| Exercise aim |
How many lines in the data below contain the string "vibration"? State that number only.

-- The data follows --

Cubic TaNbAl4 from first principles

TaNbAl4 was derived from ZrNbAl4 (F-43m) by replacing Zr by Ta.

The geometry is from r2SCAN (our DFT code, 500 eV cutoff) under symmetry constraints. Values from PBEsol (our DFT code) follow a separate relaxation.

Computing times, on virtual CPUs of a shared AMD EPYC server
Method | k-points | One run
r2SCAN (our DFT code) | 9×9×9 | 24 s on 1 CPU
PBEsol (our DFT code) | 9×9×9 | 16 s on 1 CPU
OFR2 (VASP) | 9×9×9 | not given
SCAN (GPAW) | 9×9×9 | not given
HSE06 (our DFT code) | 7×7×7 | 45 s on 2 CPUs
PBEsol+DMFT (w2dynamics) | 14×14×14 | not given
One run is the wall time to compute the 6-atom cell from scratch, at fixed geometry with those k-points, plus any analysis of its bands, orbitals and charges, which differs between methods. DMFT's k-points and times are for primitive cells, which can have fewer atoms, and one run covers its bands and all the iterations of its loop.

The plasma energy is the unscreened one, from the bands' slopes on the Fermi surface, which was sampled on a fine grid of its own, and not on the k-mesh. It is not the plasmon's energy, which is shifted by transitions between bands. Among metals that have been measured, Drude fits to optical data mostly come within 10% of such values for simple and noble metals. They are up to about 40% lower for transition metals and their compounds, and lower still for strongly correlated ones. Spin-orbit coupling can matter with Ta: in tests on metals with 5d elements, it lowered the plasma energy by 5% typically and 17% at most. The resistivity is only the part that phonons cause in a perfect, ordered crystal, by the Boltzmann equation with harmonic phonons and no thermal expansion. In tests, half of 74 compounds measured 1.1 to 2 times r2SCAN's value, or 1.2 to 2.1 times PBEsol's, in part from their defects. A quarter measured more, carbides often several times as much, and a few about a third less than was computed. Spin-orbit coupling is left out, and can matter with Ta: in tests with Ta, W, Re, Ir and Pt, leaving it out put the resistivity 4 to 36% low.

data_TaNbAl4
_symmetry_space_group_name_H-M 'F-43m'
_symmetry_Int_Tables_number 216
_cell_length_a 7.215
_cell_length_b 7.215
_cell_length_c 7.215
_cell_angle_alpha 90
_cell_angle_beta 90
_cell_angle_gamma 90
loop_
_atom_site_label
_atom_site_fract_x
_atom_site_fract_y
_atom_site_fract_z
Al1 0.1252 0.1252 0.6252
Ta1 0 0 0
Nb1 0.25 0.25 0.25

Property | Method and value
Formation energy (eV/atom) | r2SCAN gives −0.287, PBEsol gives −0.212
Volume per atom (Å³) | r2SCAN gives 15.65, PBEsol gives 15.52
Resistivity from phonons at 300 K (mean over directions), in μΩ cm | r2SCAN gives 26.2, PBEsol gives 27.9
Drude plasma energy (mean over directions), in eV | r2SCAN gives 5.14, PBEsol gives 5.05

It has no band gap in r2SCAN, and the states at the Fermi level are mainly Nb d, Ta d and Al p. It has none in HSE06 either. Dynamical mean-field theory (PBEsol+DMFT in w2dynamics; U = 3 eV and J = 0.48 eV on Nb d) describes the paramagnet at 600 K. Such results depend on U and J. The paramagnet is a Fermi liquid. It has a mass enhancement of 1.0 and no large unscreened d moment.

At 0 K, r2SCAN finds no imaginary vibration in a supercell of 48 atoms.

Crystal record: BaScAgTeSe2 (Cmc21)

This crystal was built from BaYAgSe3 (Cmcm) by replacing Y by Sc, then replacing 33.3% of the Se by Te in an ordered pattern.

The geometry is from r2SCAN (our DFT code, 500 eV cutoff) under symmetry constraints. Single-point runs followed with the hybrid HSE06 (our DFT code). Values from PBEsol (our DFT code) follow a separate relaxation.

Computing times, on virtual CPUs of a shared Intel Xeon server
Method | k-points | One run
r2SCAN (our DFT code) | 6×6×3 | 3 min on 2 CPUs
PBEsol (our DFT code) | 6×6×3 | 2.5 min on 1 CPU
r2SCAN+D3(BJ)-ATM (our DFT code) | 6×6×3 | 2.9 min on 1 CPU
HSE06 (our DFT code) | 4×4×1 | 91 s on 2 CPUs
DD-PBE0 (VASP) | 4×4×1 | not given
One run is the wall time to compute the 12-atom cell from scratch, at fixed geometry with those k-points, plus any analysis of its bands, orbitals and charges, which differs between methods. One run of DD-PBE0 (VASP) leaves out the run for its permittivity.

Spin-orbit coupling is left out of the properties listed below, though the crystal holds Te. A static permittivity above about 25 can be sensitive to the pseudopotential for Ba. Programs then differ by 10 to 40%, and two that agree can share an error.

data_BaScAgTeSe2
_symmetry_space_group_name_H-M 'Cmc21'
_symmetry_Int_Tables_number 36
_cell_length_a 4.252
_cell_length_b 14.373
_cell_length_c 10.787
_cell_angle_alpha 90
_cell_angle_beta 90
_cell_angle_gamma 90
loop_
_atom_site_label
_atom_site_fract_x
_atom_site_fract_y
_atom_site_fract_z
Se1 0 0.0768 0.7577
Te1 0 0.6319 0.4598
Se2 0 0.6323 0.0462
Sc1 0 0.014 0.9915
Ag1 0 0.5304 0.2448
Ba1 0 0.2514 0.2499

Property | Method and value
Band gap (eV) | r2SCAN gives 1.16, HSE06 gives 1.63, PBEsol gives 0.62
Formation energy (eV/atom) | r2SCAN gives −1.553, PBEsol gives −1.352
Volume per atom (Å³) | r2SCAN gives 27.46, PBEsol gives 25.97
Mean static permittivity | r2SCAN gives 21.6
Bulk modulus (GPa) | PBEsol gives 48

In r2SCAN the gap is indirect; the valence edge is mainly Se p and Te p; the conduction edge is mainly Sc d.

At 0 K, r2SCAN finds no imaginary vibration at the zone centre. Its r2SCAN energy of mixing from BaScAgSe3 and BaScAgTe3 in the Cmcm structure is +5 meV/atom.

MoIrCo2 (P4/mmm)

MoIrCo2 was built from TaIrCo2 (P4/mmm; itself made from TaCo3 by substitution) by replacing Ta by Mo.

We optimised the atoms and lattice with plane-wave PBEsol in VASP, keeping the symmetry. We then ran r2SCAN (VASP) on the result. For comparison we relaxed it with PBE (Quantum ESPRESSO).

Computing times, on virtual CPUs of a shared server
Method | k-points | One run
PBEsol (VASP) | 10×10×10 | not given
PBE (Quantum ESPRESSO) | 10×10×10 | 1.8 min on 8 CPUs
r2SCAN (VASP) | 10×10×10 | not given
One run is the wall time to compute the 4-atom cell from scratch, at fixed geometry with those k-points, plus any analysis of its bands, orbitals and charges, which differs between methods.

The density of states is a broadened average over interpolated bands, and can be 20% or more from the value at the Fermi level itself. The Fermi velocity is from interpolated bands, which at times puts it 10 to 20% too low. The spins were started parallel, and another order may lie lower.

data_MoIrCo2
_symmetry_space_group_name_H-M 'P4/mmm'
_symmetry_Int_Tables_number 123
_cell_length_a 3.687
_cell_length_b 3.687
_cell_length_c 3.609
_cell_angle_alpha 90
_cell_angle_beta 90
_cell_angle_gamma 90
loop_
_atom_site_label
_atom_site_fract_x
_atom_site_fract_y
_atom_site_fract_z
Co1 0 0.5 0.5
Mo1 0 0 0
Ir1 0.5 0.5 0

Property | Method and value
Formation energy (eV/atom) | PBEsol gives −0.124, PBE gives −0.072
Spin moment per atom (μB) | PBEsol gives 0.16, r2SCAN gives 0.33, PBE gives 0.20
Volume per atom (Å³) | PBEsol gives 12.27, PBE gives 12.68
Bulk modulus (GPa) | PBEsol gives 311
Density of states at E_F (states/eV per atom) | PBEsol gives 0.88, r2SCAN gives 0.68, PBE gives 0.87
Shear modulus (GPa) | PBEsol gives 168
Debye temperature from elasticity (K) | PBEsol gives 503
Highest phonon at Γ (cm⁻¹) | PBEsol gives 233, PBE gives 220
Mean Fermi velocity (10⁵ m/s) | PBEsol gives 2.9, r2SCAN gives 3.3, PBE gives 2.9

It has no band gap in PBEsol, and the states at the Fermi level are mainly Co d and Mo d.

At 0 K, PBEsol finds no imaginary vibration at the zone centre.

Ru3AgCu4 (P2/m)

Ru3AgCu4 was derived from Co3AgCu4 (P2/m; itself made from Cu by substitution) by replacing Co by Ru.

VASP relaxed the cell in PBEsol, with PBE PAW potentials (Cu, Ru_pv, Ag), a 500 eV cutoff, Gaussian smearing of 0.1 eV. A copy was also relaxed with the machine-learned potential PET-OMat-S.

Computing times, on virtual CPUs of a shared Intel Xeon server
Method | k-points | One run
PBEsol (VASP) | 7×15×5 | 94 s on 6 CPUs
r2SCAN (VASP) | 7×15×5 | 4.2 min on 8 CPUs
PET-OMat-S | n/a | under 1 s on 1 CPU
One run is the wall time to compute the 8-atom cell from scratch, at fixed geometry with those k-points, plus any analysis of its bands, orbitals and charges, which differs between methods.

The density of states is a broadened average over interpolated bands, and can be 20% or more from the value at the Fermi level itself.

data_Ru3AgCu4
_symmetry_space_group_name_H-M 'P2/m'
_symmetry_Int_Tables_number 10
_cell_length_a 5.38
_cell_length_b 2.611
_cell_length_c 7.36
_cell_angle_alpha 90
_cell_angle_beta 91.07
_cell_angle_gamma 90
loop_
_atom_site_label
_atom_site_fract_x
_atom_site_fract_y
_atom_site_fract_z
Ru1 0.2306 0 0.2596
Ru2 0 0.5 0
Cu1 0.2565 0 0.7357
Cu2 0.5 0.5 0.5
Cu3 0 0.5 0.5
Ag1 0.5 0.5 0

Method | Formation energy (eV/atom) | Volume per atom (Å³) | Bulk modulus (GPa) | Density of states at E_F (states/eV per atom)
PBEsol | 0.334 | 12.92 | n/a | 0.99
PET-OMat-S | 0.317 | 13.45 | 176 | n/a

It has no band gap in PBEsol, and the states at the Fermi level are mainly Ru d.

At 0 K, PET-OMat-S finds no imaginary vibration in a supercell of 64 atoms. In PBEsol it is unstable against its elements.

Computed properties of Au2Cl3 (R-3c)

This crystal was derived from Ag2Cl3 (R-3c) by replacing Ag by Au.

LDA: plane-wave DFT (GPAW), gave the structure
SevenNet-l3i5: machine-learned potential, relaxed for itself

Computing times, on virtual CPUs of a shared server
Method | k-points | One run
LDA (GPAW) | 6×6×6 | 3.5 min on 2 CPUs
r2SCAN (Quantum ESPRESSO) | 6×6×6 | not given
SevenNet-l3i5 | n/a | under 1 s on 1 CPU
One run is the wall time to compute the 10-atom cell from scratch, at fixed geometry with those k-points, plus any analysis of its bands, orbitals and charges, which differs between methods.

A machine-learned potential finds that this structure, once disturbed, distorts and gains at least 202 meV per atom. The density of states is a broadened average over interpolated bands, and can be 20% or more from the value at the Fermi level itself.

The crystal is trigonal, R-3c (No. 167, hexagonal axes), with a = 6.614 Å, c = 16.945 Å. Its sites are Cl 18e (0, 0.6669, 1/4); Au 12c (0, 0, 0.1610).

Property | LDA | SevenNet-l3i5
Formation energy (eV/atom) | −0.170 | −0.113
Volume per atom (Å³) | 21.40 | 23.48
Density of states at E_F (states/eV per atom) | 0.86 | n/a

It has no band gap in LDA, and the states at the Fermi level are mainly Au d and Cl p.

At 0 K, SevenNet-l3i5 finds it unstable, with imaginary vibration at the zone centre (down to 117i cm⁻¹).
Hexagonal Zr6GaAl from first principles

The starting structure is a calculated one from the Alexandria database (agm005806190).

Method
r2SCAN: meta-GGA DFT (our DFT code), gave the structure
HSE06: hybrid DFT (our DFT code), at the r2SCAN geometry
PBEsol: plane-wave DFT (our DFT code), relaxed for itself

Computing times, on virtual CPUs of a shared AMD EPYC server
Method | k-points | One run
r2SCAN (our DFT code) | 7×7×7 | 50 s on 1 CPU
PBEsol (our DFT code) | 7×7×7 | 32 s on 1 CPU
LAK (VASP) | 7×7×7 | not given
HSE06 (our DFT code) | 6×6×6 | 54 s on 4 CPUs
One run is the wall time to compute the 8-atom cell from scratch, at fixed geometry with those k-points, plus any analysis of its bands, orbitals and charges, which differs between methods.

The resistivity is only the part that phonons cause in a perfect, ordered crystal, by the Boltzmann equation with harmonic phonons and no thermal expansion. In tests, half of 74 compounds measured 1.1 to 2 times r2SCAN's value, or 1.2 to 2.1 times PBEsol's, in part from their defects. A quarter measured more, carbides often several times as much, and a few about a third less than was computed. The mean over directions is the inverse of the mean conductivity, and is near a polycrystal's value. HSE06 tends to make a metal's bands too wide and its moments too large, so a GGA is often nearer to measurement. The density of states is a broadened average over interpolated bands, and can be 20% or more from the value at the Fermi level itself.

Properties
Property | r2SCAN | HSE06 | PBEsol
Formation energy (eV/atom) | −0.324 | n/a | −0.323
Volume per atom (Å³) | 20.87 | n/a | 20.15
Resistivity from phonons at 300 K (mean over directions), in μΩ cm | 62.6 | n/a | 63.0
Bulk modulus (GPa) | n/a | n/a | 107
Density of states at E_F (states/eV per atom) | 0.80 | 0.64 | 0.84
Shear modulus (GPa) | n/a | n/a | 45

It has no band gap in r2SCAN, and the states at the Fermi level are mainly Zr d. It has none in HSE06 either.

Stability
At 0 K, r2SCAN finds no imaginary vibration in a supercell of 64 atoms.

Structure
The crystal is hexagonal (P-6m2). Its primitive cell in extended XYZ format, in Å:
8
Lattice="6.1756 0 0 -3.0878 5.3483 0 0 0 5.054" pbc="T T T"
Al 0 3.566 2.527
Ga 0 0 0
Zr 1.496 2.702 0
Zr -1.496 2.702 0
Zr 0 5.293 0
Zr 4.684 0.861 2.527
Zr 1.492 0.861 2.527
Zr 3.088 3.626 2.527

Computed properties of MgMn6Se5Te2 (R3m)

This crystal was modelled from MgZn6Se5Te2 (R3m; itself made from ZnSe by substitution) by replacing Zn by Mn.

How was it computed?
The geometry is from r2SCAN (VASP, 500 eV cutoff) under symmetry constraints. Values from PBEsol (VASP) and the machine-learned potential PET-OMat-S follow a separate relaxation.

Computing times, on virtual CPUs of a shared Intel Xeon server
Method | k-points | One run
r2SCAN (VASP) | 8×8×8 | not given
PBEsol (VASP) | 8×8×8 | not given
PET-OMat-S | n/a | under 1 s on 1 CPU
PBEsol+DMFT (w2dynamics) | 10×10×10 | 58 min on 16 CPUs
One run is the wall time to compute the 14-atom cell from scratch, at fixed geometry with those k-points, plus any analysis of its bands, orbitals and charges, which differs between methods. DMFT's k-points and times are for primitive cells, which can have fewer atoms, and one run covers its bands and all the iterations of its loop.

Spin-orbit coupling is left out of the properties listed below, though the crystal holds Te. The formation energy's elemental references include antiferromagnetic fcc Mn. The spins were started parallel, and another order may lie lower.

What does the calculation predict?
Band gap (eV): r2SCAN gives 0.46, PBEsol gives 0.00
Formation energy (eV/atom): r2SCAN gives −0.851, PBEsol gives −0.208, PET-OMat-S gives −0.393
Spin moment per atom (μB): r2SCAN gives 2.14, PBEsol gives 2.11
Volume per atom (Å³): r2SCAN gives 27.79, PBEsol gives 26.47, PET-OMat-S gives 27.87

In r2SCAN the valence edge is mainly Te p and Mn d; the conduction edge is mainly Mn d. Dynamical mean-field theory (PBEsol+DMFT in w2dynamics; U = 6 eV and J = 0.76 eV on Mn d; a static U of 3 eV on Se p and 2 eV on Te p) describes the paramagnet at 600 K. Such results depend on U and J, and a gap is typically 0.6 eV off. The paramagnet is an insulator, whose gap is set by a wide band with few states. It has a gap of about 2.0 eV and unscreened d moments of up to 4.8 μB.

What is known of its stability?
At 0 K, PET-OMat-S finds no imaginary vibration in a supercell of 56 atoms.

Where are the atoms?
The crystal is trigonal, R3m (No. 160, hexagonal axes), with a = 4.287 Å, c = 73.317 Å. Its sites are Mg 3a (0, 0, 0.7091); Mn 3a (0, 0, 0.9969), 3a (0, 0, 0.4285), 3a (0, 0, 0.1479), 3a (0, 0, 0.8602), 3a (0, 0, 0.5725), 3a (0, 0, 0.2848); Se 3a (0, 0, 0.6740), 3a (0, 0, 0.8252), 3a (0, 0, 0.5375), 3a (0, 0, 0.2498), 3a (0, 0, 0.9620); Te 3a (0, 0, 0.3913), 3a (0, 0, 0.1103).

Crystal record: Cd2BiPSe6 (Cmc21)

This crystal was derived from Ca2BiAsO6 (Cmc21) by replacing As by P, then replacing Ca by Cd, then replacing O by Se.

-- The data concluded --

| Written answer |
7